LIKE several of his classmates, Dr. Keene used his language skills after the war to become a pioneer of academic studies of Japan in the United States. Among Americans, he is perhaps best known for translating and compiling a two-volume anthology in the early 1950s that has been used to introduce generations of university students to Japanese literature. When he started his career, he said Japanese literature was virtually unknown to Americans.
“I think I brought Japanese literature into the Western world in a special way, by making it part of the literary canon at universities,” said Dr. Keene, who has written about 25 books on Japanese literature and history.
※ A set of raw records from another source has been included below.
Relaxed structures: Zn8SSe7

One point defect at a time was put into Zn8SSe7: S-on-Se antisite (site 1 of 7); Se vacancy (site 5 of 7); S-on-Se antisite (site 7 of 7). The perfect cell has 48 atoms. Its lattice was held, and the atoms relaxed.

Zn8SSe7 (R3m), relaxed in HSE06:
{"group": "R3m", "cell": {"a": 4.008, "c": 78.496}, "sites": [["S", "3a", 0, 0, 0.4064], ["Se", "3a", 0, 0, 0.0324], ["Se", "3a", 0, 0, 0.1554], ["Se", "3a", 0, 0, 0.2816], ["Se", "3a", 0, 0, 0.5308], ["Se", "3a", 0, 0, 0.657], ["Se", "3a", 0, 0, 0.78], ["Se", "3a", 0, 0, 0.9062], ["Zn", "3a", 0, 0, 0.001], ["Zn", "3a", 0, 0, 0.124], ["Zn", "3a", 0, 0, 0.2502], ["Zn", "3a", 0, 0, 0.3765], ["Zn", "3a", 0, 0, 0.4994], ["Zn", "3a", 0, 0, 0.6256], ["Zn", "3a", 0, 0, 0.7486], ["Zn", "3a", 0, 0, 0.8748]]}

Zn8SSe7 (R3m), relaxed in r2SCAN+D3(BJ)-ATM:
{"group": "R3m", "cell": {"a": 3.965, "c": 77.739}, "sites": [["S", "3a", 0, 0, 0.5936], ["Se", "3a", 0, 0, 0.0938], ["Se", "3a", 0, 0, 0.22], ["Se", "3a", 0, 0, 0.343], ["Se", "3a", 0, 0, 0.4692], ["Se", "3a", 0, 0, 0.7184], ["Se", "3a", 0, 0, 0.8446], ["Se", "3a", 0, 0, 0.9676], ["Zn", "3a", 0, 0, 0.1252], ["Zn", "3a", 0, 0, 0.2515], ["Zn", "3a", 0, 0, 0.3744], ["Zn", "3a", 0, 0, 0.5006], ["Zn", "3a", 0, 0, 0.6235], ["Zn", "3a", 0, 0, 0.7498], ["Zn", "3a", 0, 0, 0.876], ["Zn", "3a", 0, 0, 0.999]]}

A neutral S-on-Se antisite (site 1 of 7) in Zn8SSe7 (R3m), 48-atom cell, relaxed in HSE06:
48
Lattice="0 6.9414 0 6.0114 -3.4707 0 -2.0038 -1.1569 -26.1653" pbc="T T T"
Se 4.008 -2.314 -25.416
Se 2.004 1.157 -25.416
S 0 4.628 -25.41
Zn 4.008 -2.314 -22.954
Zn 2.004 1.157 -22.954
Zn 0 4.628 -23.036
Se 0 -0.014 -22.138
Se 4.02 0.007 -22.138
Se 1.991 3.478 -22.138
Zn 0 -0.009 -19.667
Zn 4.015 0.004 -19.667
Zn 1.996 3.475 -19.667
Se 2.008 -1.154 -18.825
Se 0 2.308 -18.825
Se 4.003 2.316 -18.825
Zn 2.005 -1.156 -16.354
Zn 0 2.313 -16.354
Zn 4.007 2.314 -16.354
Se 4.008 -2.314 -15.511
Se 2.004 1.157 -15.511
Se 0 4.628 -15.514
Zn 4.008 -2.314 -13.041
Zn 2.004 1.157 -13.041
Zn 0 4.628 -13.043
Se 0 0 -12.199
Se 4.008 0 -12.199
Se 2.004 3.471 -12.199
Zn 0.001 -0.001 -9.729
Zn 4.007 0 -9.729
Zn 2.004 3.471 -9.729
Se 2.004 -1.157 -8.885
Se 0 2.314 -8.889
Se 4.008 2.314 -8.889
Zn 2.004 -1.157 -6.408
Zn 0 2.314 -6.413
Zn 4.008 2.314 -6.413
S 4.01 -2.315 -5.713
S 2.004 1.159 -5.713
S -0.002 4.626 -5.713
Zn 4.01 -2.315 -3.358
Zn 2.004 1.16 -3.358
Zn -0.002 4.626 -3.358
Se 0.007 -0.004 -2.511
Se 4 -0.004 -2.511
Se 2.004 3.479 -2.511
Zn 0.065 -0.038 -0.038
Zn 3.942 -0.038 -0.038
Zn 2.004 3.546 -0.038

A neutral S-on-Se antisite (site 1 of 7) in Zn8SSe7 (R3m), 48-atom cell, relaxed in PBEsol:
48
Lattice="0 6.8572 0 5.9385 -3.4286 0 -1.9795 -1.1429 -25.8672" pbc="T T T"
Se 3.959 -2.286 -25.129
Se 1.979 1.143 -25.129
S 0 4.571 -25.123
Zn 0 4.571 -22.781
Zn 3.959 -2.286 -22.695
Zn 1.979 1.143 -22.695
Se 0 -0.015 -21.887
Se 3.972 0.008 -21.887
Se 1.966 3.436 -21.887
Zn 0 -0.009 -19.446
Zn 3.967 0.005 -19.446
Zn 1.972 3.433 -19.446
Se 1.985 -1.14 -18.61
Se 0 2.28 -18.611
Se 3.954 2.289 -18.611
Zn 1.981 -1.142 -16.169
Zn 0 2.284 -16.169
Zn 3.958 2.286 -16.169
Se 3.959 -2.286 -15.332
Se 1.98 1.143 -15.332
Se 0 4.571 -15.336
Zn 3.959 -2.286 -12.891
Zn 1.98 1.143 -12.891
Zn 0 4.571 -12.894
Se 0 -0.001 -12.057
Se 3.959 0 -12.057
Se 1.979 3.429 -12.057
Zn 0.001 -0.001 -9.616
Zn 3.959 0 -9.616
Zn 1.979 3.43 -9.616
Se 1.98 -1.143 -8.779
Se 0 2.286 -8.783
Se 3.959 2.286 -8.783
Zn 1.979 -1.143 -6.328
Zn 0 2.286 -6.334
Zn 3.959 2.286 -6.334
S 3.961 -2.287 -5.65
S 1.979 1.145 -5.65
S -0.002 4.57 -5.65
Zn 3.962 -2.287 -3.324
Zn 1.979 1.146 -3.324
Zn -0.003 4.57 -3.324
Se 0.007 -0.004 -2.483
Se 3.952 -0.004 -2.483
Se 1.979 3.437 -2.483
Zn 0.068 -0.039 -0.039
Zn 3.891 -0.039 -0.038
Zn 1.979 3.507 -0.039

A neutral S-on-Se antisite (site 1 of 7) in Zn8SSe7 (R3m), 48-atom cell, relaxed in r2SCAN:
48
Lattice="0 6.8947 0 5.971 -3.4473 0 -1.9903 -1.1491 -26.0225" pbc="T T T"
Se 3.981 -2.298 -25.277
Se 1.99 1.149 -25.277
S 0 4.596 -25.272
Zn 0 4.596 -22.914
Zn 3.981 -2.298 -22.83
Zn 1.99 1.149 -22.83
Se 0 -0.015 -22.017
Se 3.993 0.007 -22.017
Se 1.978 3.455 -22.017
Zn 0 -0.009 -19.561
Zn 3.988 0.004 -19.561
Zn 1.983 3.452 -19.561
Se 1.995 -1.146 -18.722
Se 0 2.293 -18.722
Se 3.976 2.301 -18.722
Zn 1.991 -1.148 -16.266
Zn 0 2.297 -16.266
Zn 3.98 2.299 -16.266
Se 3.981 -2.298 -15.425
Se 1.99 1.149 -15.425
Se 0 4.596 -15.429
Zn 3.981 -2.298 -12.97
Zn 1.99 1.149 -12.97
Zn 0 4.596 -12.972
Se 0 -0.001 -12.131
Se 3.981 0 -12.131
Se 1.99 3.448 -12.131
Zn 0.001 -0.001 -9.676
Zn 3.98 0 -9.676
Zn 1.99 3.448 -9.676
Se 1.99 -1.149 -8.835
Se 0 2.298 -8.839
Se 3.981 2.298 -8.839
Zn 1.99 -1.149 -6.371
Zn 0 2.298 -6.377
Zn 3.981 2.298 -6.377
S 3.983 -2.3 -5.681
S 1.99 1.152 -5.681
S -0.002 4.595 -5.681
Zn 3.983 -2.3 -3.342
Zn 1.99 1.152 -3.342
Zn -0.003 4.595 -3.342
Se 0.008 -0.004 -2.497
Se 3.973 -0.004 -2.497
Se 1.99 3.456 -2.497
Zn 0.066 -0.038 -0.039
Zn 3.914 -0.038 -0.039
Zn 1.99 3.524 -0.039

A neutral S-on-Se antisite (site 1 of 7) in Zn8SSe7 (R3m), 48-atom cell, relaxed in r2SCAN+D3(BJ)-ATM:
48
Lattice="0 6.8679 0 5.9478 -3.434 0 -1.9826 -1.1447 -25.913" pbc="T T T"
Se 3.965 -2.289 -25.172
Se 1.983 1.145 -25.172
S 0 4.579 -25.166
Zn 0 4.579 -22.818
Zn 3.965 -2.289 -22.734
Zn 1.983 1.145 -22.734
Se 0 -0.015 -21.925
Se 3.978 0.008 -21.925
Se 1.969 3.442 -21.925
Zn 0 -0.009 -19.479
Zn 3.973 0.004 -19.479
Zn 1.975 3.438 -19.479
Se 1.988 -1.142 -18.643
Se 0 2.284 -18.643
Se 3.96 2.292 -18.643
Zn 1.984 -1.144 -16.197
Zn 0 2.288 -16.198
Zn 3.964 2.29 -16.198
Se 3.965 -2.289 -15.36
Se 1.983 1.145 -15.36
Se 0 4.579 -15.364
Zn 3.965 -2.289 -12.915
Zn 1.983 1.145 -12.915
Zn 0 4.579 -12.917
Se 0 -0.001 -12.08
Se 3.965 0 -12.08
Se 1.982 3.434 -12.08
Zn 0.001 -0.001 -9.634
Zn 3.965 0 -9.634
Zn 1.982 3.435 -9.634
Se 1.983 -1.145 -8.797
Se 0 2.289 -8.801
Se 3.965 2.289 -8.801
Zn 1.983 -1.145 -6.343
Zn 0 2.289 -6.349
Zn 3.965 2.289 -6.349
S 3.967 -2.291 -5.659
S 1.983 1.147 -5.659
S -0.002 4.577 -5.659
Zn 3.968 -2.291 -3.328
Zn 1.983 1.148 -3.328
Zn -0.003 4.577 -3.328
Se 0.008 -0.004 -2.487
Se 3.958 -0.004 -2.487
Se 1.983 3.443 -2.487
Zn 0.066 -0.038 -0.038
Zn 3.899 -0.038 -0.038
Zn 1.983 3.51 -0.038

A neutral Se vacancy (site 5 of 7) in Zn8SSe7 (R3m), 48-atom cell, relaxed in HSE06:
47
Lattice="0 6.9414 0 6.0114 -3.4707 0 -2.0038 -1.1569 -26.1653" pbc="T T T"
Se 3.99 -2.324 -25.407
Se 1.983 1.148 -25.405
Se -0.018 4.614 -25.405
Zn 4.031 -2.3 -22.925
Zn 2.025 1.174 -22.92
Zn 0.025 4.637 -22.92
Se 0.025 0.012 -22.06
Se 4.031 0.016 -22.06
Se 2.037 3.49 -22.049
Zn 0.064 0.023 -19.578
Zn 4.06 0.044 -19.578
Zn 2.089 3.52 -19.56
Se 0.073 2.356 -18.757
Se 2.067 -1.104 -18.682
Se 4.085 2.342 -18.682
Zn 0.156 2.404 -16.304
Zn 2.058 -1.048 -16.18
Zn 4.129 2.306 -16.18
Se 4.115 -2.252 -15.498
Se 2.087 1.276 -15.285
Se 0.144 4.641 -15.285
Zn 4.447 -2.06 -13.133
Zn 1.901 1.669 -12.733
Zn 0.392 4.283 -12.733
Se 0.114 -0.055 -12.2
Se 4.017 0.126 -12.2
Zn 1.787 3.346 -10.237
Zn -0.138 -0.066 -9.753
Zn 3.881 -0.086 -9.753
Se 1.869 -1.327 -9.065
Se 3.793 2.282 -9.065
Se -0.096 2.258 -8.986
Zn 1.9 -1.26 -6.565
Zn 3.866 2.275 -6.565
Zn -0.079 2.268 -6.512
S 3.916 -2.367 -5.818
S 1.907 1.075 -5.827
S -0.119 4.585 -5.827
Zn 3.938 -2.354 -3.454
Zn 1.939 1.109 -3.461
Zn -0.074 4.596 -3.461
Se -0.064 -0.035 -2.584
Se 3.945 -0.038 -2.584
Se 1.935 3.431 -2.597
Zn 3.985 -0.012 -0.101
Zn 1.98 3.457 -0.112
Zn 5.989 3.457 -0.101

A neutral Se vacancy (site 5 of 7) in Zn8SSe7 (R3m), 48-atom cell, relaxed in PBEsol:
47
Lattice="0 6.8572 0 5.9385 -3.4286 0 -1.9795 -1.1429 -25.8672" pbc="T T T"
Se 3.941 -2.296 -25.119
Se 1.957 1.134 -25.115
Se -0.019 4.556 -25.115
Zn 3.98 -2.273 -22.664
Zn 1.997 1.16 -22.657
Zn 0.024 4.578 -22.657
Se 0.022 0.01 -21.802
Se 3.979 0.014 -21.802
Se 2.012 3.447 -21.786
Zn 0.061 0.021 -19.347
Zn 4.008 0.042 -19.347
Zn 2.066 3.479 -19.323
Se 0.072 2.327 -18.533
Se 2.039 -1.088 -18.449
Se 4.036 2.31 -18.449
Zn 0.161 2.379 -16.106
Zn 2.031 -1.028 -15.974
Zn 4.084 2.273 -15.974
Se 4.068 -2.223 -15.321
Se 2.064 1.267 -15.074
Se 0.15 4.582 -15.074
Zn 4.411 -2.025 -12.978
Zn 1.871 1.696 -12.55
Zn 0.424 4.201 -12.55
Se 0.136 -0.06 -12.058
Se 3.975 0.148 -12.058
Zn 1.753 3.298 -10.205
Zn -0.147 -0.071 -9.64
Zn 3.824 -0.091 -9.64
Se 1.837 -1.335 -8.981
Se 3.721 2.258 -8.981
Se -0.089 2.234 -8.898
Zn 1.876 -1.25 -6.505
Zn 3.814 2.25 -6.505
Zn -0.075 2.242 -6.449
S 3.871 -2.337 -5.768
S 1.882 1.056 -5.777
S -0.124 4.531 -5.777
Zn 3.891 -2.325 -3.431
Zn 1.916 1.093 -3.439
Zn -0.075 4.541 -3.439
Se -0.064 -0.035 -2.561
Se 3.897 -0.038 -2.561
Se 1.91 3.389 -2.58
Zn 3.935 -0.012 -0.106
Zn 1.956 3.415 -0.122
Zn 5.916 3.414 -0.106

A neutral Se vacancy (site 5 of 7) in Zn8SSe7 (R3m), 48-atom cell, relaxed in r2SCAN:
47
Lattice="0 6.8947 0 5.971 -3.4473 0 -1.9903 -1.1491 -26.0225" pbc="T T T"
Se 3.963 -2.309 -25.268
Se 1.969 1.141 -25.265
Se -0.018 4.582 -25.265
Zn 4.004 -2.285 -22.801
Zn 2.01 1.167 -22.794
Zn 0.025 4.605 -22.794
Se 0.025 0.012 -21.935
Se 4.003 0.015 -21.935
Se 2.024 3.467 -21.922
Zn 0.064 0.023 -19.468
Zn 4.032 0.044 -19.468
Zn 2.078 3.498 -19.446
Se 2.053 -1.094 -18.57
Se 0.074 2.341 -18.649
Se 4.059 2.325 -18.57
Zn 0.161 2.391 -16.21
Zn 2.044 -1.036 -16.081
Zn 4.106 2.288 -16.081
Se 4.09 -2.235 -15.412
Se 2.075 1.272 -15.183
Se 0.149 4.609 -15.183
Zn 4.429 -2.04 -13.062
Zn 1.88 1.692 -12.639
Zn 0.415 4.23 -12.639
Se 0.121 -0.054 -12.13
Se 3.994 0.131 -12.13
Zn 1.766 3.318 -10.242
Zn -0.144 -0.069 -9.697
Zn 3.849 -0.09 -9.697
Se 1.85 -1.332 -9.026
Se 3.752 2.268 -9.026
Se -0.093 2.245 -8.944
Zn 1.885 -1.257 -6.539
Zn -0.077 2.254 -6.483
Zn 3.835 2.261 -6.539
S 3.89 -2.351 -5.793
S 1.892 1.063 -5.802
S -0.123 4.555 -5.802
Zn 1.925 1.099 -3.451
Zn -0.076 4.565 -3.451
Zn 3.911 -2.338 -3.443
Se -0.065 -0.036 -2.572
Se 3.918 -0.038 -2.572
Se 1.921 3.407 -2.589
Zn 3.957 -0.012 -0.104
Zn 1.966 3.434 -0.118
Zn 5.949 3.433 -0.104

A neutral Se vacancy (site 5 of 7) in Zn8SSe7 (R3m), 48-atom cell, relaxed in r2SCAN+D3(BJ)-ATM:
47
Lattice="0 6.8679 0 5.9478 -3.434 0 -1.9826 -1.1447 -25.913" pbc="T T T"
Se 3.947 -2.3 -25.162
Se 1.961 1.136 -25.158
Se -0.018 4.564 -25.158
Zn 3.986 -2.277 -22.704
Zn 2 1.162 -22.697
Zn 0.023 4.585 -22.697
Se 0.022 0.01 -21.841
Se 3.984 0.014 -21.841
Se 2.014 3.452 -21.826
Zn 0.059 0.02 -19.384
Zn 4.012 0.041 -19.384
Zn 2.066 3.482 -19.36
Se 0.068 2.329 -18.566
Se 2.04 -1.092 -18.486
Se 4.04 2.312 -18.486
Zn 0.154 2.378 -16.136
Zn 2.031 -1.032 -16.008
Zn 4.087 2.275 -16.008
Se 4.067 -2.231 -15.342
Se 2.064 1.266 -15.111
Se 0.146 4.588 -15.111
Zn 4.396 -2.041 -12.996
Zn 1.879 1.693 -12.58
Zn 0.423 4.215 -12.58
Se 0.124 -0.055 -12.08
Se 3.979 0.135 -12.08
Zn 1.765 3.308 -10.225
Zn -0.14 -0.067 -9.654
Zn 3.837 -0.087 -9.654
Se 1.847 -1.331 -8.993
Se 3.735 2.265 -8.993
Se -0.082 2.242 -8.912
Zn 1.882 -1.251 -6.516
Zn -0.071 2.248 -6.46
Zn 3.823 2.255 -6.516
S 3.88 -2.339 -5.774
S 1.889 1.059 -5.783
S -0.121 4.54 -5.783
Zn 3.899 -2.327 -3.432
Zn 1.921 1.096 -3.44
Zn -0.073 4.549 -3.44
Se -0.062 -0.034 -2.563
Se 3.905 -0.037 -2.563
Se 1.915 3.395 -2.581
Zn 3.942 -0.012 -0.105
Zn 1.959 3.42 -0.12
Zn 5.926 3.42 -0.105

A neutral S-on-Se antisite (site 7 of 7) in Zn8SSe7 (R3m), 48-atom cell, relaxed in HSE06:
48
Lattice="0 6.9414 0 6.0114 -3.4707 0 -2.0038 -1.1569 -26.1653" pbc="T T T"
Se 4.021 -2.306 -25.44
Se 1.991 1.164 -25.44
Se 0 4.613 -25.44
Zn 4.015 -2.309 -22.97
Zn 1.996 1.161 -22.97
Zn 0 4.619 -22.97
Se 0 -0.006 -22.127
Se 4.003 0.003 -22.127
Se 2.009 3.473 -22.127
Zn 0 -0.001 -19.657
Zn 4.007 0.001 -19.657
Zn 2.005 3.471 -19.656
Se 2.004 -1.157 -18.813
Se 0 2.314 -18.816
Se 4.008 2.314 -18.813
Zn 2.004 -1.157 -16.343
Zn 0 2.314 -16.345
Zn 4.008 2.314 -16.343
Se 4.008 -2.314 -15.501
Se 2.003 1.157 -15.501
Se 0 4.627 -15.501
Zn 4.007 -2.314 -13.03
Zn 2.004 1.158 -13.03
Zn 0.001 4.627 -13.03
Se 0 0 -12.19
Se 4.007 0 -12.19
Se 2.004 3.471 -12.185
Zn 0 0 -9.72
Zn 4.008 0 -9.72
Zn 2.004 3.471 -9.713
Se 2.004 -1.154 -8.877
Se -0.002 2.312 -8.877
Se 4.01 2.312 -8.877
Zn 2.004 -1.153 -6.401
Zn -0.003 2.312 -6.401
Zn 4.011 2.312 -6.401
S 3.998 -2.319 -5.701
S 2.004 1.168 -5.701
S 0.009 4.622 -5.701
Zn 3.944 -2.351 -3.345
Zn 2.004 1.231 -3.345
Zn 0.064 4.591 -3.345
Se 0 0 -2.55
Se 4.008 0 -2.55
S 2.004 3.471 -2.549
Zn 2.004 3.471 -0.176
Zn 0 0 -0.09
Zn 4.008 0 -0.09

A neutral S-on-Se antisite (site 7 of 7) in Zn8SSe7 (R3m), 48-atom cell, relaxed in PBEsol:
48
Lattice="0 6.8572 0 5.9385 -3.4286 0 -1.9795 -1.1429 -25.8672" pbc="T T T"
Se 3.973 -2.278 -25.153
Se 1.965 1.151 -25.153
Se 0 4.555 -25.153
Zn 3.967 -2.281 -22.711
Zn 1.971 1.148 -22.711
Zn 0 4.562 -22.711
Se 0 -0.006 -21.876
Se 3.953 0.003 -21.876
Se 1.985 3.432 -21.876
Zn 0 -0.001 -19.435
Zn 3.958 0.001 -19.435
Zn 1.981 3.429 -19.434
Se 1.98 -1.143 -18.598
Se 0 2.286 -18.602
Se 3.959 2.286 -18.598
Zn 1.98 -1.143 -16.157
Zn 0 2.286 -16.16
Zn 3.959 2.286 -16.157
Se 3.959 -2.286 -15.322
Se 1.979 1.144 -15.322
Se 0 4.571 -15.322
Zn 3.958 -2.286 -12.881
Zn 1.979 1.144 -12.881
Zn 0.001 4.571 -12.881
Se 0 0 -12.048
Se 3.959 0 -12.048
Se 1.98 3.429 -12.042
Zn 0 0 -9.607
Zn 3.959 0 -9.607
Zn 1.98 3.429 -9.599
Se 1.98 -1.14 -8.771
Se -0.003 2.284 -8.771
Se 3.962 2.284 -8.771
Zn 1.979 -1.139 -6.321
Zn -0.004 2.284 -6.321
Zn 3.963 2.284 -6.321
S 3.95 -2.291 -5.638
S 1.979 1.154 -5.638
S 0.009 4.566 -5.638
Zn 3.893 -2.324 -3.309
Zn 1.979 1.219 -3.309
Zn 0.066 4.533 -3.309
Se 0 0 -2.525
Se 3.959 0 -2.525
S 1.979 3.429 -2.523
Zn 1.979 3.429 -0.182
Zn 0 0 -0.092
Zn 3.959 0 -0.092

A neutral S-on-Se antisite (site 7 of 7) in Zn8SSe7 (R3m), 48-atom cell, relaxed in r2SCAN:
48
Lattice="0 6.8947 0 5.971 -3.4473 0 -1.9903 -1.1491 -26.0225" pbc="T T T"
Se 3.994 -2.291 -25.302
Se 1.977 1.157 -25.302
Se 0 4.581 -25.302
Zn 3.988 -2.294 -22.846
Zn 1.982 1.154 -22.846
Zn 0 4.587 -22.846
Se 0 -0.006 -22.006
Se 3.976 0.003 -22.006
Se 1.995 3.45 -22.006
Zn 0 -0.001 -19.551
Zn 3.98 0.001 -19.551
Zn 1.991 3.448 -19.55
Se 1.99 -1.149 -18.71
Se 0 2.298 -18.713
Se 3.981 2.298 -18.71
Zn 1.99 -1.149 -16.254
Zn 0 2.298 -16.257
Zn 3.981 2.298 -16.254
Se 3.981 -2.298 -15.416
Se 1.99 1.15 -15.416
Se 0 4.596 -15.416
Zn 3.98 -2.299 -12.96
Zn 1.99 1.15 -12.96
Zn 0.001 4.596 -12.96
Se 0 0 -12.122
Se 3.981 0 -12.122
Se 1.99 3.447 -12.117
Zn 0 0 -9.667
Zn 3.981 0 -9.667
Zn 1.99 3.447 -9.659
Se 1.99 -1.146 -8.826
Se -0.002 2.297 -8.826
Se 3.983 2.297 -8.826
Zn 1.99 -1.145 -6.364
Zn -0.003 2.296 -6.364
Zn 3.984 2.296 -6.364
S 3.971 -2.304 -5.67
S 1.99 1.16 -5.67
S 0.01 4.591 -5.67
Zn 3.916 -2.336 -3.328
Zn 1.99 1.224 -3.328
Zn 0.065 4.559 -3.328
Se 0 0 -2.537
Se 3.981 0 -2.537
S 1.99 3.447 -2.536
Zn 1.99 3.447 -0.178
Zn 0 0 -0.09
Zn 3.981 0 -0.09

A neutral S-on-Se antisite (site 7 of 7) in Zn8SSe7 (R3m), 48-atom cell, relaxed in r2SCAN+D3(BJ)-ATM:
48
Lattice="0 6.8679 0 5.9478 -3.434 0 -1.9826 -1.1447 -25.913" pbc="T T T"
Se 3.979 -2.281 -25.195
Se 1.969 1.153 -25.195
Se 0 4.563 -25.195
Zn 3.973 -2.285 -22.75
Zn 1.975 1.149 -22.75
Zn 0 4.569 -22.75
Se 0 -0.006 -21.914
Se 3.96 0.003 -21.914
Se 1.988 3.437 -21.914
Zn 0 -0.001 -19.468
Zn 3.964 0.001 -19.468
Zn 1.984 3.435 -19.468
Se 1.983 -1.145 -18.631
Se 0 2.289 -18.635
Se 3.965 2.289 -18.631
Zn 1.983 -1.144 -16.186
Zn 0 2.289 -16.188
Zn 3.965 2.289 -16.186
Se 3.965 -2.289 -15.35
Se 1.982 1.145 -15.35
Se 0 4.578 -15.35
Zn 3.964 -2.29 -12.905
Zn 1.982 1.146 -12.905
Zn 0.001 4.578 -12.905
Se 0 0 -12.071
Se 3.965 0 -12.071
Se 1.983 3.434 -12.065
Zn 0 0 -9.626
Zn 3.965 0 -9.626
Zn 1.983 3.434 -9.618
Se 1.983 -1.142 -8.788
Se -0.003 2.288 -8.788
Se 3.968 2.288 -8.788
Zn 1.983 -1.14 -6.336
Zn -0.004 2.287 -6.336
Zn 3.969 2.287 -6.336
S 3.956 -2.295 -5.647
S 1.983 1.156 -5.647
S 0.01 4.573 -5.647
Zn 3.9 -2.327 -3.314
Zn 1.983 1.219 -3.314
Zn 0.065 4.541 -3.314
Se 0 0 -2.527
Se 3.965 0 -2.527
S 1.983 3.434 -2.526
Zn 1.983 3.434 -0.179
Zn 0 0 -0.09
Zn 3.965 0 -0.09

In Japan, he said his career benefited from good timing as the nation entered a golden age of fiction writing after the war. He befriended some of Japan’s best known modern fiction writers, including Yukio Mishima and Kenzaburo Oe. Even Junichiro Tanizaki, an elderly novelist known for his cranky dislike of visitors, was fond of Dr. Keene, inviting him to his home. Dr. Keene says that was because he took Japanese culture seriously.
“I was a freak who spoke Japanese and could talk about literature,” he joked.
Japanese writers say that Dr. Keene’s appeal was more than that. They said he appeared at a time when Japan was starting to rediscover the value of its traditions after devastating defeat. Dr. Keene taught them that Japanese literature had a universal appeal, they said.
“He gave us Japanese confidence in the significance of our literature,” said Takashi Tsujii, a novelist.
Mr. Tsujii said that Dr. Keene was accepted by Japanese scholars because he has what Mr. Tsujii described as a warm, intuitive style of thinking that differs from what he called the coldly analytical approach of many Western academics. He said that this has made Dr. Keene seem even more Japanese than some of the Japanese novelists whom he has studied, like Mr. Mishima, an ultranationalist influenced by European intellectual fads.
“Keene-san is already a Japanese in his feelings,” Mr. Tsujii said.
Now, at the end of his career, Dr. Keene is again helping Japanese regain their confidence, this time by becoming one of them. Dr. Keene, who retired only last year from Columbia, says he plans to spend his final years in Japan as a gesture of gratitude toward the nation that finally made him one of its own.
“You cannot stop being an American after 89 years,” Dr. Keene said, referring to the age at which he got Japanese citizenship. “But I have become a Japanese in many ways. Not pretentiously, but naturally.”